This is the most asked question in Iowa political circles these days. Tom Harkin's decision to bow out after five terms in the U.S. Senate caught the state by surprise. Prior to Saturday, Iowa Democrats were mostly caught up with finding a candidate to take on Republican Gov. Terry Branstad in 2014.

Most of that speculation had centered on Democratic Rep. Bruce Braley. Braley, in his fourth term in the U.S. House has captured the imagination of a number of Democratic leaders statewide. His progressive voting record had drawn comparisons to Harkin. Even Branstad himself seemed to be sizing up Braley in a recent TV appearance when he noted, "Well, you know, I'm a very competitive person and I've been in 12 contested elections and I have never lost."

Now, Braley says he's conferring with his family on what to do now that Harkin's seat is open.

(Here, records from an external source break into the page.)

N -1.582 6.404 4.517
N 1.59 6.403 4.52
N 4.761 6.412 4.544
N 7.942 6.395 4.548
N 11.108 6.402 4.525
N -3.166 9.149 4.524
N 9.531 9.147 4.548
N -0.005 9.155 4.524
N -4.755 11.898 4.523
N -1.588 11.901 4.517
N 1.587 11.899 4.53
N 7.926 11.894 4.544
N 3.13 9.132 4.621
N 4.755 11.946 4.622
N 6.397 9.122 4.715
Ga 0.005 1.833 5.149
Ga 12.687 1.831 5.148
Ga 1.586 4.571 5.149
Ga 0.001 7.32 5.148
Ga -0.007 12.819 5.147
Ga 3.172 1.83 5.154
Ga 6.339 1.83 5.154
Ga 9.509 1.832 5.153
Ga -1.583 4.575 5.151
Ga 4.756 4.569 5.155
Ga 7.935 4.562 5.164
Ga 11.105 4.573 5.157
Ga -3.164 7.319 5.157
Ga 3.164 7.305 5.196
Ga 6.357 7.273 5.233
Ga 9.528 7.314 5.173
Ga -4.741 10.07 5.164
Ga -1.589 10.072 5.152
Ga 1.563 10.072 5.192
Ga 4.747 10.075 5.159
Ga 7.978 10.081 5.233
Ga -6.336 12.82 5.155
Ga -3.172 12.818 5.154
Ga 3.157 12.833 5.192
Ga 6.355 12.83 5.196
N 0.003 1.834 7.093
N 3.17 1.831 7.097
N 6.337 1.832 7.097
N 9.505 1.835 7.094
N 12.684 1.837 7.09
N -1.586 4.577 7.096
N 1.584 4.572 7.093
N 4.755 4.568 7.097
N 7.927 4.572 7.106
N 11.099 4.577 7.1
N -3.171 7.323 7.1
N -0.006 7.32 7.09
N 3.168 7.313 7.137
N 9.518 7.32 7.113
N -4.753 10.072 7.106
N -1.594 10.073 7.094
N 1.571 10.073 7.131
N 4.751 10.072 7.13
N -6.335 12.821 7.097
N -3.175 12.819 7.097
N -0.014 12.823 7.089
N 3.16 12.826 7.131
N 6.349 12.823 7.137
N 6.345 7.308 7.16
N 7.942 10.074 7.16
Ga 1.587 0.919 7.731
Ga 4.754 0.917 7.731
Ga 7.921 0.92 7.727
Ga 11.094 0.938 7.724
Ga 14.27 0.935 7.726
Ga -0.001 3.662 7.727
Ga 3.168 3.658 7.731
Ga 6.34 3.658 7.734
Ga 9.514 3.663 7.733
Ga 12.685 3.665 7.73
Ga -1.589 6.405 7.73
Relaxed structures from a DFT study of SiBrCl2 adsorbed on Si-terminated tetragonal MoSi2(112)

They can include metastable forms and reference structures, such as a clean host or a free molecule. Learned potentials proposed many of the starting structures, and made any amorphous part.

A slab (BrCl2Mo24Si61), relaxed in rev-vdW-DF2 with the first 48 atoms held:
88
Lattice="12.8556 0 0 -3.222 9.6417 0 0 0 25" pbc="T T F"
Si 3.178 3.18 6
Si 9.606 3.18 6
Si -0.039 6.394 6
Si 6.389 6.394 6
Si 3.172 9.608 6
Si 9.6 9.608 6
Si 5.609 2.397 6.673
Si 12.036 2.397 6.673
Si 2.392 5.611 6.673
Si 8.82 5.611 6.673
Si -0.825 8.825 6.673
Si 5.603 8.825 6.673
Mo 1.581 1.583 7.321
Mo 8.009 1.583 7.321
Mo 4.793 4.797 7.321
Mo 11.22 4.797 7.321
Mo 1.576 8.011 7.321
Mo 8.004 8.011 7.321
Si 3.982 0.769 7.968
Si 10.41 0.769 7.968
Si 0.765 3.983 7.968
Si 7.193 3.983 7.968
Si 3.977 7.197 7.968
Si 10.404 7.197 7.968
Si 3.196 3.199 8.641
Si 9.624 3.199 8.641
Si -0.02 6.413 8.641
Si 6.407 6.413 8.641
Si 3.191 9.627 8.641
Si 9.619 9.627 8.641
Mo 5.597 2.385 9.289
Mo 12.024 2.385 9.289
Mo 2.38 5.599 9.289
Mo 8.808 5.599 9.289
Mo -0.836 8.813 9.289
Mo 5.591 8.813 9.289
Si 1.57 1.571 9.937
Si 7.997 1.571 9.937
Si 4.781 4.785 9.937
Si 11.209 4.785 9.937
Si 1.564 7.999 9.937
Si 7.992 7.999 9.937
Si 4 0.787 10.609
Si 10.428 0.787 10.609
Si 0.784 4.001 10.609
Si 7.212 4.001 10.609
Si 3.995 7.215 10.609
Si 10.423 7.215 10.609
Mo 3.19 3.19 11.262
Mo 9.613 3.195 11.261
Mo -0.029 6.403 11.264
Mo 6.402 6.405 11.265
Mo 3.184 9.618 11.266
Mo 9.621 9.614 11.257
Si 5.609 2.403 11.847
Si 12.042 2.403 11.843
Si 2.387 5.617 11.846
Si 8.816 5.619 11.846
Si -0.828 8.832 11.847
Si 5.607 8.828 11.851
Si 1.59 1.569 12.731
Si 8.027 1.565 12.739
Si 4.804 4.782 12.726
Si 11.228 4.781 12.724
Si 1.585 7.998 12.731
Si 8.006 8.011 12.747
Mo 10.451 0.8 13.136
Mo 4.026 0.806 13.17
Mo 0.805 4.019 13.174
Mo 7.235 4.024 13.177
Mo -2.415 7.231 13.168
Mo 4.011 7.229 13.16
Si 3.217 3.143 13.861
Si 9.646 3.128 13.868
Si -0.001 6.358 13.864
Si 6.407 6.377 13.859
Si 3.23 9.562 13.866
Si 9.63 9.574 13.866
Si -0.654 2.304 14.306
Si 5.829 2.294 14.315
Si 2.624 5.51 14.313
Si 9.035 5.505 14.315
Si -0.612 8.724 14.317
Si 5.814 8.722 14.414
Si 5.883 8.851 16.75
Cl 8.41 1.057 17.38
Br 8.02 8.647 17.404
Cl 4.783 7.397 17.723

A slab (BrCl2Mo24Si61), relaxed in rev-vdW-DF2 with the first 48 atoms held:
88
Lattice="12.8556 0 0 -3.222 9.6417 0 0 0 25" pbc="T T F"
Si 3.178 3.18 6
Si 9.606 3.18 6
Si -0.039 6.394 6
Si 6.389 6.394 6
Si 3.172 9.608 6
Si 9.6 9.608 6
Si 5.609 2.397 6.673
Si 12.036 2.397 6.673
Si 2.392 5.611 6.673
Si 8.82 5.611 6.673
Si -0.825 8.825 6.673
Si 5.603 8.825 6.673
Mo 1.581 1.583 7.321
Mo 8.009 1.583 7.321
Mo 4.793 4.797 7.321
Mo 11.22 4.797 7.321
Mo 1.576 8.011 7.321
Mo 8.004 8.011 7.321
Si 3.982 0.769 7.968
Si 10.41 0.769 7.968
Si 0.765 3.983 7.968
Si 7.193 3.983 7.968
Si 3.977 7.197 7.968
Si 10.404 7.197 7.968
Si 3.196 3.199 8.641
Si 9.624 3.199 8.641
Si -0.02 6.413 8.641
Si 6.407 6.413 8.641
Si 3.191 9.627 8.641
Si 9.619 9.627 8.641
Mo 5.597 2.385 9.289
Mo 12.024 2.385 9.289
Mo 2.38 5.599 9.289
Mo 8.808 5.599 9.289
Mo -0.836 8.813 9.289
Mo 5.591 8.813 9.289
Si 1.57 1.571 9.937
Si 7.997 1.571 9.937
Si 4.781 4.785 9.937
Si 11.209 4.785 9.937
Si 1.564 7.999 9.937
Si 7.992 7.999 9.937
Si 4 0.787 10.609
Si 10.428 0.787 10.609
Si 0.784 4.001 10.609
Si 7.212 4.001 10.609
Si 3.995 7.215 10.609
Si 10.423 7.215 10.609
Mo 3.187 3.187 11.266
Mo 9.6 3.193 11.299
Mo -0.031 6.397 11.26
Mo 6.408 6.381 11.272
Mo 3.185 9.626 11.266
Mo 9.61 9.614 11.269
Si 5.58 2.42 11.817
Si 8.809 5.642 11.846
Si -0.822 8.835 11.845
Si 12.035 2.39 11.863
Si 2.393 5.611 11.851
Si 5.619 8.811 11.865
Si -1.571 4.787 12.646
Si 8.033 1.547 12.688
Si 1.595 1.563 12.725
Si 1.572 7.975 12.712
Si 8.034 7.999 12.74
Si 4.783 4.773 12.754
Mo 4.02 0.8 13.173
Mo 10.454 0.798 13.179
Mo 0.807 4.022 13.174
Mo -2.382 7.243 13.165
Mo 4.021 7.226 13.154
Mo 7.224 4.04 13.294
Si 6.425 6.429 13.822
Si 3.211 9.485 13.841
Si 3.221 3.139 13.878
Si 9.637 3.069 13.889
Si 0.017 6.357 13.868
Si 9.648 9.551 13.876
Si 5.946 2.093 14.264
Si -0.515 2.242 14.344
Si 9.347 5.378 14.302
Si 2.621 5.506 14.342
Si -0.578 8.713 14.319
Si 5.811 8.739 14.387
Si 6.888 4.241 15.721
Cl 6.456 2.212 16.652
Cl 5.364 5.243 16.748
Br 8.723 4.938 17.017

A slab (BrCl2Mo24Si61), relaxed in rev-vdW-DF2 with the first 48 atoms held:
88
Lattice="12.8556 0 0 -3.222 9.6417 0 0 0 25" pbc="T T F"
Si 3.178 3.18 6
Si 9.606 3.18 6
Si -0.039 6.394 6
Si 6.389 6.394 6
Si 3.172 9.608 6
Si 9.6 9.608 6
Si 5.609 2.397 6.673
Si 12.036 2.397 6.673
Si 2.392 5.611 6.673
Si 8.82 5.611 6.673
Si -0.825 8.825 6.673
Si 5.603 8.825 6.673
Mo 1.581 1.583 7.321
Mo 8.009 1.583 7.321
Mo 4.793 4.797 7.321
Mo 11.22 4.797 7.321
Mo 1.576 8.011 7.321
Mo 8.004 8.011 7.321
Si 3.982 0.769 7.968
Si 10.41 0.769 7.968
Si 0.765 3.983 7.968
Si 7.193 3.983 7.968
Si 3.977 7.197 7.968
Si 10.404 7.197 7.968
Si 3.196 3.199 8.641
Si 9.624 3.199 8.641
Si -0.02 6.413 8.641
Si 6.407 6.413 8.641
Si 3.191 9.627 8.641
Si 9.619 9.627 8.641
Mo 5.597 2.385 9.289
Mo 12.024 2.385 9.289
Mo 2.38 5.599 9.289
Mo 8.808 5.599 9.289
Mo -0.836 8.813 9.289
Mo 5.591 8.813 9.289
Si 1.57 1.571 9.937
Si 7.997 1.571 9.937
Si 4.781 4.785 9.937
Si 11.209 4.785 9.937
Si 1.564 7.999 9.937
Si 7.992 7.999 9.937
Si 4 0.787 10.609
Si 10.428 0.787 10.609
Si 0.784 4.001 10.609
Si 7.212 4.001 10.609
Si 3.995 7.215 10.609
Si 10.423 7.215 10.609
Mo 3.187 3.189 11.264
Mo 9.618 3.191 11.265
Mo -0.018 6.401 11.257
Mo 6.401 6.404 11.265
Mo 3.185 9.617 11.262
Mo 9.608 9.623 11.261
Si 5.604 2.403 11.847
Si 12.032 2.405 11.846
Si 2.388 5.618 11.848
Si -0.82 8.831 11.843
Si 5.604 8.831 11.847
Si 8.824 5.614 11.851
Si 1.589 1.567 12.724
Si 8.02 1.568 12.726
Si 4.801 4.784 12.731
Si 11.222 4.797 12.747
Si 1.585 7.997 12.731
Si 8.022 7.992 12.738
Mo -2.41 7.228 13.136
Mo 4.022 0.805 13.174
Mo 10.451 0.809 13.176
Mo 0.801 4.018 13.169
Mo 7.228 4.015 13.16
Mo 4.021 7.233 13.17
Si 3.215 3.144 13.863
Si 9.623 3.162 13.859
Si 6.446 6.348 13.865
Si -0.009 6.359 13.866
Si 3.212 9.571 13.861
Si 9.64 9.555 13.868
Si -0.603 2.289 14.315
Si 5.841 2.297 14.314
Si 2.603 5.511 14.317
Si -0.658 8.73 14.306
Si 5.824 8.721 14.315
Si 9.032 5.506 14.414
Si 9.101 5.628 16.75
Br -1.613 5.458 17.4
Cl 8.374 7.46 17.392
Cl 8.03 4.149 17.716

A slab (BrCl2Mo24Si61), relaxed in rev-vdW-DF2 with the first 48 atoms held:
88
Lattice="12.8556 0 0 -3.222 9.6417 0 0 0 25" pbc="T T F"
Si 3.178 3.18 6
Si 9.606 3.18 6
Si -0.039 6.394 6
Si 6.389 6.394 6
Si 3.172 9.608 6
Si 9.6 9.608 6
Si 5.609 2.397 6.673
Si 12.036 2.397 6.673
Si 2.392 5.611 6.673
Si 8.82 5.611 6.673
Si -0.825 8.825 6.673
Si 5.603 8.825 6.673
Mo 1.581 1.583 7.321
Mo 8.009 1.583 7.321
Mo 4.793 4.797 7.321
Mo 11.22 4.797 7.321
Mo 1.576 8.011 7.321
Mo 8.004 8.011 7.321
Si 3.982 0.769 7.968
Si 10.41 0.769 7.968
Si 0.765 3.983 7.968
Si 7.193 3.983 7.968
Si 3.977 7.197 7.968
Si 10.404 7.197 7.968
Si 3.196 3.199 8.641
Si 9.624 3.199 8.641
Si -0.02 6.413 8.641
Si 6.407 6.413 8.641
Si 3.191 9.627 8.641
Si 9.619 9.627 8.641
Mo 5.597 2.385 9.289
Mo 12.024 2.385 9.289
Mo 2.38 5.599 9.289
Mo 8.808 5.599 9.289
Mo -0.836 8.813 9.289
Mo 5.591 8.813 9.289
Si 1.57 1.571 9.937
Si 7.997 1.571 9.937
Si 4.781 4.785 9.937
Si 11.209 4.785 9.937
Si 1.564 7.999 9.937
Si 7.992 7.999 9.937
Si 4 0.787 10.609
Si 10.428 0.787 10.609
Si 0.784 4.001 10.609
Si 7.212 4.001 10.609
Si 3.995 7.215 10.609
Si 10.423 7.215 10.609
Mo 3.186 3.195 11.261
Mo 9.618 3.19 11.262
Mo -0.026 6.405 11.266
Mo 6.398 6.403 11.264
Mo 3.193 9.614 11.257
Mo 9.611 9.617 11.264
Si 5.614 2.403 11.844
Si 12.037 2.403 11.846
Si 2.388 5.619 11.847
Si 8.815 5.617 11.847
Si 5.599 8.833 11.847
Si -0.821 8.829 11.851
Si 1.599 1.564 12.74
Si 8.018 1.569 12.732
Si 4.8 4.78 12.723
Si 11.232 4.782 12.726
Si 1.578 8.011 12.746
Si 8.013 7.997 12.729
Mo 4.023 0.8 13.136
Mo 10.454 0.806 13.17
Mo 0.807 4.023 13.176
Mo 7.233 4.019 13.174
Mo -2.417 7.229 13.16
Mo 4.013 7.231 13.17
Si 3.216 3.126 13.87
Si 9.645 3.143 13.862
Si -0.022 6.375 13.86
Si 6.427 6.356 13.864
Si 3.204 9.574 13.864
Si 9.658 9.562 13.863
Si -0.593 2.289 14.314
Si 5.773 2.304 14.306
Si 2.611 5.5 14.315
Si 9.054 5.509 14.314
Si 5.821 8.721 14.316
Si -0.611 8.718 14.413
Si -0.562 8.872 16.749
Br 1.814 1.21 17.387
Cl 1.407 8.781 17.392
Cl -1.599 7.377 17.728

That's just one family discussion about a Senate campaign. The other is likely happening over at the Vilsack household.

Former first lady Christie Vilsack did herself a lot of good in her 2012 campaign against Republican Rep. Steve King. Vilsack ultimately lost, but the campaign was a win-win for her anyway. Making King run a real race against a real opponent scored a lot of points among Iowa Democrats. It didn't hurt either that coverage of the race in-state helped remind people that Christie Vilsack was a campaign veteran even though it was the first time her name was on the ballot.

While her husband, then-Governor Tom Vilsack, stayed away from endorsing presidential candidates coming to Iowa to collect caucus votes, Mrs. Vilsack did endorse. Her selection of John Kerry in 2004 helped spur his late charge in Iowa.

And now, Mrs. Vilsack has something arguably no other recent Iowa Democratic candidate has -- name recognition in eastern and western Iowa. Vilsack was raised in Mount Pleasant in eastern Iowa. Her 2012 campaign was in the 4th Congressional District which is largely west of Des Moines.

Don't forget Mr. Vilsack here. There were plenty of Iowa Democrats who were disappointed that the governor at the time did not run for a third term. He instead decided to mount a presidential campaign in 2007, but did not make it to the 2008 caucuses against a field which included future two-term President Barack Obama.

Any combination of Vilsack-Braley or Vilsack-Vilsack at the top of the Democratic ticket is likely to make the party faithful eagerly look forward to the gubernatorial and senatorial campaigns.

On the Republican side for Senate, there is potentially a long list of candidates. 

There is immediate belief that Rep. King will jump in. He may, however, be waiting on fellow-Republican Rep. Tom Latham to make up his mind. Latham defeated Democratic Rep. Leonard Boswell last year in a member-on-member race caused by redistricting. Latham is held in very high esteem in Republican circles. One longtime operative believes if Latham get in, many others will stay out.

Barring a Latham candidacy, other names getting tossed around include a trio of Iowa Republicans who've won statewide election: Lt. Gov. Kim Reynolds, Secretary of State Matt Schultz and Iowa Agriculture Secretary Bill Northey.

There's also Matt Whitaker, attorney and former Bush administration U.S. Attorney in Iowa. It doesn't hurt that Whitaker played tight-end for the Iowa Hawkeyes in the team's last Rose Bowl appearance ... in 1991.

Potential Republican candidates includes social conservative advocate Bob Vander Plaats, state Sen. Brad Zaun and a pair of state party officials -- Iowa GOP Chairman AJ Spiker and Co-Chairman David Fischer, both of whom were with Ron Paul's 2012 White House campaign.